The question in the OP concerns approximation of the f(.) in: y = f(x) where the...

mtdewcmu · on Sept 2, 2014

I think I know the problem you're referring to (despite not having the right kind of specialist training to actually work in this field). I think that the fact that random or quasirandom probes are able to explore these high-dimensional spaces fairly effectively is evidence that the problem is somehow not exponential and therefore tractable in some fashion. Does that sound relevant?

mturmon · on Sept 3, 2014

Yes, your observation is relevant.

One has to be careful to separate the functional-approximation problem (which is in the OP) from the statistical-model-selection problem (which is NOT in the OP).

The statistical-model-selection problem is easier in some ways (you don't have to approximate the function everywhere, just where you get data; if you didn't get data somewhere, you don't care what happens there).

It is harder in some ways (all that probabilistic folderol, plus, your data is noisy).

There are results that give rates for the functional-approximation problem.
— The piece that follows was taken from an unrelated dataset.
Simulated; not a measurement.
{"kind": "a ferroelectric domain wall in a random alloy", "material": "Al₀.₉₁₇Mg₀.₀₄₂Zr₀.₀₄₂N", "phase": "wurtzite (P6₃mc), whose non-polar parent has flat hexagonal layers. That phase is assumed, and needn't be the stable one, nor switch in practice", "condition": "on its own relaxed lattice", "wall": "180° wall on (11-20), the armchair inversion boundary", "method": "Plane-wave PAW DFT at 0 K, with no applied field and no zero-point energy, in the DFT code, whose builds are named with the runs below. The main method is r²SCAN+rVV10, on whose forces the structures were relaxed. The periodic cell has 240 sites and two walls, and is 24 Å long. It holds one random arrangement (number 1), with the guests spread evenly over the planes, and its lattice is the single domain's, relaxed in the host's shape. The wall's energy is the mean of four walls, from two cells in which the domains have changed places, so that the alloy's local preference for either domain cancels. One wall was then put at four places, 1.6 Å apart, which climbing elastic bands join, with the wall held flat, so that all the rows of atoms in one plane reverse together. A wall that moves row by row meets lower barriers. The learned potential PET-MAD proposed starts and steps. It relaxed 6 shaken copies of each single domain, 11 of each place of the wall and several starting paths for each band, and DFT tried the lowest. A copy of a single domain in which a row had reversed wasn't counted, though in a rich alloy one can be lower. The values in r²SCAN, PBEsol, LDA and HSE06 are single points on the main method's structures, stretched as each one's lattice of the pure host is, which tend to agree better than separate relaxations would. The DFT code's energies are on a shifted 2×2×1 k-mesh, at a cutoff of 540 eV (510 in HSE06). Its search for lower electronic states was on for each of those points, which were closed shells, without spin.", "numerical_checks": "One arrangement in a small cell is only a sample. Along one series of AlScN the wall's energy strayed from a smooth trend by up to about 20%. Barriers hold only for the cell that is named, since in AlN eight lone defects' effects on one changed by 100% of their mean size, on average, in a cell of twice the area.", "series": ["The 180° wall on (11-20), the armchair inversion boundary, in AlN alloyed with Mg and Zr in the ratio 1:1, in arrangement 1, changing the share of its Al that is replaced", "The 180° wall on (11-20), the armchair inversion boundary, in AlN with about 8% of its Al replaced, in arrangement 1, changing the guests"], "lab_check": "No measured barrier or binding energy was found, nor any directly measured wall energy, so those are unchecked. The main method met five of six marks on walls' structure and gap, which were set beforehand. At GaN's (10-10) wall one domain's Ga layers lie 7.5 pm along c from the other's N layers, against a measured 8 ± 1 (7% less), and the wall expands by 4.7 pm, against 0 ± 4, which is the miss (1.7% of the planes' spacing; Labat et al., doi:10.1021/acsnano.5b03857). That plane is lower than (11-20), as is seen. The gap there is unchanged within 0.4%, where luminescence suggests a fall of 0.55% (arXiv:1607.04036). That met its mark only barely, so small changes of a gap shouldn't be trusted. In GaN with 31% Sc, the steps between facing columns are 2% larger for the metals, and 15% smaller for N, than those imaged in a film that its authors modelled at that share (arXiv:2312.08645).", "wall_energy_mJ_per_m2": {"r²SCAN+rVV10": 270, "r²SCAN": 257, "PBEsol": 264, "LDA": 278, "HSE06": 259}, "mean_barrier_of_the_three_steps_in_both_directions_mJ_per_m2": {"r²SCAN+rVV10": 286, "r²SCAN": 287, "PBEsol": 261, "LDA": 274, "HSE06": 283}, "agreement": "The methods agree on the sign of the wall's energy, and span 8% of the largest value. The methods agree on the sign of the mean barrier to one step of the wall, and span 9% of the largest value.", "frame": "The wall lies in the xy plane, with the domain A above it and B below, and a step moves it upwards, so that B grows. From the non-polar parent, A's cations are shifted against its anions towards +x, and B's towards −x, and at a 90° wall both towards +z as well. A row is a line of atoms along x.", "steps": [{"band": 1, "cations_in_the_rows_that_reverse": {"Al": 8}, "barrier_upwards_and_downwards_eV": {"r²SCAN+rVV10": [2.094, 2.175], "r²SCAN": [2.103, 2.186], "PBEsol": [1.917, 1.988], "LDA": [1.984, 2.057], "HSE06": [2.071, 2.147]}}, {"band": 2, "cations_in_the_rows_that_reverse": {"Al": 7, "Mg": 1}, "barrier_upwards_and_downwards_eV": {"r²SCAN+rVV10": [1.971, 1.991], "r²SCAN": [1.985, 2.003], "PBEsol": [1.803, 1.831], "LDA": [1.866, 1.893], "HSE06": [1.952, 1.974]}}, {"band": 3, "cations_in_the_rows_that_reverse": {"Al": 7, "Zr": 1}, "barrier_upwards_and_downwards_eV": {"r²SCAN+rVV10": [1.737, 1.661], "r²SCAN": [1.756, 1.67], "PBEsol": [1.598, 1.519], "LDA": [1.642, 1.578], "HSE06": [1.72, 1.638]}}], "in_r²SCAN+rVV10": {"lattice_Å": {"a": 3.136, "c": 4.998}, "shift_between_the_domains_as_a_share_of_the_pure_host's": 0.994, "wall's_area_in_the_cell_Å2": 108.6, "pure_host's_wall_energy_mJ_per_m2": 299, "bonds_and_charges": {"about": "An ion's neighbours are the counter-ions within 1.27 times the mean of its three shortest bonds.", "in_a_single_domain": {"Al": {"ions_by_number_of_neighbours": {"4": 110}, "shortest_mean_longest_bond_Å": [1.824, 1.895, 1.982], "least_and_most_Bader_charge": [2.5, 2.5]}, "N": {"least_and_most_Bader_charge": [-2.5, -2.19]}, "Mg": {"ions_by_number_of_neighbours": {"4": 5}, "shortest_mean_longest_bond_Å": [2.003, 2.036, 2.063], "least_and_most_Bader_charge": [1.69, 1.69]}, "Zr": {"ions_by_number_of_neighbours": {"4": 5}, "shortest_mean_longest_bond_Å": [1.99, 2.05, 2.083], "least_and_most_Bader_charge": [2.29, 2.31]}}, "within_2.9_Å_of_the_walls": {"Al": {"ions_by_number_of_neighbours": {"4": 59}, "shortest_mean_longest_bond_Å": [1.802, 1.888, 2.039], "least_and_most_Bader_charge": [2.5, 2.5]}, "N": {"least_and_most_Bader_charge": [-2.51, -2.19]}, "Mg": {"ions_by_number_of_neighbours": {"4": 2}, "shortest_mean_longest_bond_Å": [1.965, 2.03, 2.108], "least_and_most_Bader_charge": [1.69, 1.7]}, "Zr": {"ions_by_number_of_neighbours": {"4": 3}, "shortest_mean_longest_bond_Å": [1.987, 2.052, 2.112], "least_and_most_Bader_charge": [2.3, 2.32]}}}}, "gap_on_the_k-mesh,_which_misses_Γ,_in_a_single_domain_and_with_the_walls_eV": {"r²SCAN+rVV10": [3.95, 3.63], "HSE06": [4.84, 4.52]}, "structure_in_r²SCAN+rVV10": {"about": "The atoms within 2.9 Å of the plane where the domains were joined, in Å.", "cell": [[9.996, 0.0, 0.0], [0.0, 10.862, 0.0], [0.026, 2.751, 23.596]], "atoms": ["Al -0.319 4.437 -2.352", "Al 2.154 6.278 -2.364", "N 0.262 6.234 -2.329", "N 2.715 4.440 -2.372", "Al -0.285 9.881 -2.346", "Al 2.217 0.808 -2.388", "N 0.333 0.809 -2.385", "N 2.819 9.881 -2.374", "Zr 4.798 4.412 -2.343", "Al 7.272 6.288 -2.349", "N 5.402 6.303 -2.256", "N 7.738 4.438 -2.384", "Al 4.728 9.890 -2.392", "Al 7.231 0.822 -2.374", "N 5.315 0.847 -2.393", "N 7.822 9.880 -2.366", "Al -0.249 1.737 -0.838", "Al 2.156 3.509 -0.809", "N 0.260 3.546 -0.810", "N 2.785 1.755 -0.854", "Al -0.263 7.191 -0.795", "Al 2.233 8.943 -0.841", "N 0.317 8.959 -0.829", "N 2.791 7.157 -0.832", "Al 4.695 1.676 -0.848", "Al 7.312 3.486 -0.773", "N 5.360 3.412 -0.641", "N 7.874 1.770 -0.932", "Al 4.713 7.220 -0.805", "Al 7.234 8.933 -0.834", "N 5.298 8.959 -0.869", "N 7.840 7.169 -0.826", "Al 0.419 9.884 0.824", "Al 2.775 0.773 0.777", "N 0.056 0.842 0.788", "N 2.335 9.837 0.814", "Al 0.379 4.483 0.843", "Al 2.892 6.236 0.826", "N -0.153 6.262 0.842", "N 2.302 4.458 0.813", "Al 5.423 9.813 0.789", "Mg 7.945 0.771 0.814", "N 4.742 0.683 0.714", "N 7.298 9.778 0.811", "Al 5.467 4.537 0.876", "Al 7.919 6.271 0.844", "N 4.809 6.260 0.809", "N 7.376 4.467 0.852", "Al 0.435 7.163 2.389", "Al 2.919 8.958 2.352", "N -0.175 8.969 2.366", "N 2.342 7.164 2.365", "Al 0.462 1.739 2.362", "Al 2.870 3.598 2.376", "N -0.135 3.538 2.392", "N 2.430 1.740 2.394", "Al 5.427 7.168 2.351", "Al 7.910 8.943 2.329", "N 4.806 8.969 2.351", "N 7.276 7.206 2.284", "Zr 5.332 1.730 2.364", "Al 7.958 3.560 2.424", "N 4.763 3.698 2.387", "N 7.354 1.774 2.475"]}, "run_times": ["r²SCAN+rVV10 relaxation of the unit cell, with starts or steps proposed by the learned potential PET-MAD, and its Berry phases (4 atoms): 26 s on 8 vCPUs (AMD EPYC).", "r²SCAN+rVV10 relaxations and elastic bands of a clean wall in the DFT code, with starts or steps proposed by the learned potential PET-MAD (60 atoms): 322 s on 8 vCPUs (AMD EPYC).", "r²SCAN+rVV10 single points, with a search for lower electronic states (60 atoms): 61 s on 8 vCPUs (AMD EPYC).", "r²SCAN+rVV10 relaxations of the alloy's two single domains, in the DFT code, with starts or steps proposed by the learned potential PET-MAD (240 atoms): 1,347 s on 16 vCPUs (Intel Xeon).", "r²SCAN+rVV10 relaxations of the alloy with the wall at one place, in the DFT code, with starts or steps proposed by the learned potential PET-MAD, 5 runs (240 atoms): 197 to 305 s each on 16 vCPUs (AMD EPYC, Intel Xeon).", "r²SCAN+rVV10 elastic bands of one step of the wall, in the DFT code, with starts or steps proposed by the learned potential PET-MAD, 3 runs (240 atoms): 1,187 to 1,689 s each on 16 vCPUs (AMD EPYC, Intel Xeon).", "r²SCAN+rVV10 single points, with a search for lower electronic states (240 atoms): 1,070 s on 16 vCPUs (AMD EPYC).", "r²SCAN relaxation of the unit cell, with starts or steps proposed by the learned potential PET-MAD, and its Berry phases (4 atoms): 22 s on 8 vCPUs (AMD EPYC).", "r²SCAN single points, with a search for lower electronic states (240 atoms): 2,791 s on 16 vCPUs (Intel Xeon).", "PBEsol relaxation of the unit cell, with starts or steps proposed by the learned potential PET-MAD, and its Berry phases (4 atoms): 20 s on 8 vCPUs (AMD EPYC).", "PBEsol single points, with a search for lower electronic states (240 atoms): 687 s on 16 vCPUs (Intel Xeon).", "LDA relaxation of the unit cell, with starts or steps proposed by the learned potential PET-MAD, and its Berry phases (4 atoms): 17 s on 8 vCPUs (AMD EPYC).", "LDA single points, with a search for lower electronic states (240 atoms): 651 s on 16 vCPUs (AMD EPYC 9755).", "HSE06 relaxation of the unit cell, with starts or steps proposed by the learned potential PET-MAD (4 atoms): 19 s on 8 vCPUs (AMD EPYC).", "HSE06 single points, with a search for lower electronic states (240 atoms): 8,176 s on 16 vCPUs (Intel Xeon)."]}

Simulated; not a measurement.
{"material": "amorphous Zr₀.₆Hf₀.₄O₂ on GaN", "family": "amorphous insulators on GaN and silicon carbide", "design": {"channel": "GaN", "host": "Zr", "guest": "Hf", "share": 0.4, "nitrogen": 0}, "what": "one periodic stack of amorphous Zr₀.₆Hf₀.₄O₂ and GaN(0001), with two interfaces", "formula": "Ga120Hf14Zr21H18N120O79", "method": "Quenched from the melt with the learned potential PET-MAD, and partly relaxed in r²SCAN with the channel's inner planes held. The barriers use this stack's line-up, HSE06 edges for the channel, and dielectric-dependent PBE0 edges for the vibrating glass. The channel is two mirrored halves, whose backs are capped with hydrogen and face each other across a gap.", "check_against_measurements": {"summary": "Barriers for holes were compared with 18 photoemission values from three groups, mostly of simple oxides on GaN. A change of insulator within one group's values was 0.63 eV off, against 1.03 eV for predicting no change, but among the metal oxides alone it was hardly better than predicting no change. Barriers for electrons failed the same check (1.6 eV off, no better than no change), and oxynitrides, the interface's own dipole and the other properties are unchecked.", "properties": {"barrier for holes": {"bar": "missed, with an error in a change of 0.63 eV, where 0.5 was allowed and predicting no change gives 1.03", "least_change_taken_as_resolved": "0.65 eV"}}, "failed": {"barrier for electrons": "an error in a change of 1.63 eV, against a bar of 0.50 and 1.60 for predicting no change"}}, "known_limit": "Against 12 measured cases on GaN and SiC, ten of this method's conduction edges were within about 0.8 eV, as often high as low. MgO's was about 3 eV too low, and that of an oxide of Al and Ti 1.5 eV too high. So a change in the barrier for electrons between insulators was no better than predicting none.", "caveats": ["By our own rule, a cell is partly crystallised if its cations' strongest Bragg peak is over half a perfect crystal's. Glassy ones have 0.15 to 0.4 of it, and some lie between.", "The hybrid's gaps of these glasses can miss those of real films by about 2 eV either way. Silica's is 9.9 eV against a measured 8.9 (Afanas'ev and Stesmans, 2000), and MgO's barriers on GaN are 2.3 eV for holes and 0.1 for electrons, against a measured 1.2 and 2.8 (Supardan and colleagues,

By rates, I mean, how good is the approximation versus number of hidden units. The best work I know of is by Andrew Barron, but that was in the mid/late 1990s. He's like a genius bulldozer, so his papers are tough going. You'll note that the Cybenko results, like in the OP, do not give rates. This is obviously a huge difference.

There are also results in the statistical-model-selection problem, of course. With rates. That's Vladimir Vapnik's big contribution, later carried on by others. One of the main results is that a model class has an intrinsic complexity (VC dimension, or other measures) and you only need to have order-of that many random probes to get (close to) the best model in the class. No matter what the dimensionality of the space where the data lives.

This is precisely the point you're making above.

My comment is getting too long, but: notice that the statistical-model-selection work only speaks about how to get (close to) the best model in the model class. You then have to make sure your model class is full enough to get close to the optimal rule (which is chosen by Nature, or whatever).

So to make a full theory, you need both pieces: how to choose a big-enough model class (functional approx.) and how to select a good-enough member of the model class (statistical model selection).

Typically there is a total error having one term for each of the two effects, and therefore a balancing act between making the model class big enough to approximate anything, vs. making it small so that you can easily select a good model. If you look at it sideways, this therefore looks like an optimization problem with a Lagrange multiplier penalizing model complexity. So it's quite elegant.